REQUIREMENT:
Scan the lines below for the string "atom" and copy every one that has it.

AVAILABLE DATA below:

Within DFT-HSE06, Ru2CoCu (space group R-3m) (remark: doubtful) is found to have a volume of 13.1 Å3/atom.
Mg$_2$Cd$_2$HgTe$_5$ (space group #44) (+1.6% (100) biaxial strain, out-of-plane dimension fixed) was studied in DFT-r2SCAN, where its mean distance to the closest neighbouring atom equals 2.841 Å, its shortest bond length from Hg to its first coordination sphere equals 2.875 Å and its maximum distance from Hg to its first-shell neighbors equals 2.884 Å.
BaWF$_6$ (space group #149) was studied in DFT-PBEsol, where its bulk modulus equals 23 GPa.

End of AVAILABLE DATA.

ANSWER SECTION:
Within DFT-HSE06, Ru2CoCu (space group R-3m) (remark: doubtful) is found to have a volume of 13.1 Å3/atom.
Mg$_2$Cd$_2$HgTe$_5$ (space group #44) (+1.6% (100) biaxial strain, out-of-plane dimension fixed) was studied in DFT-r2SCAN, where its mean distance to the closest neighbouring atom equals 2.841 Å, its shortest bond length from Hg to its first coordination sphere equals 2.875 Å and its maximum distance from Hg to its first-shell neighbors equals 2.884 Å.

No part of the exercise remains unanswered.